▶ _Exercise_:
Line by line, give the data again exactly as it appears.

▶ _Supplied entries_:

Band gap
- Ge0.8Si0.2: 0.86 eV
- osmium sesquisilicide (Os2Si3): 2.3 eV
- EuIr2Si2: 0 eV
- samarium ferrite: 2.06 eV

▶ _Response_:
Band gap
- Ge0.8Si0.2: 0.86 eV
- osmium sesquisilicide (Os2Si3): 2.3 eV
- EuIr2Si2: 0 eV
- samarium ferrite: 2.06 eV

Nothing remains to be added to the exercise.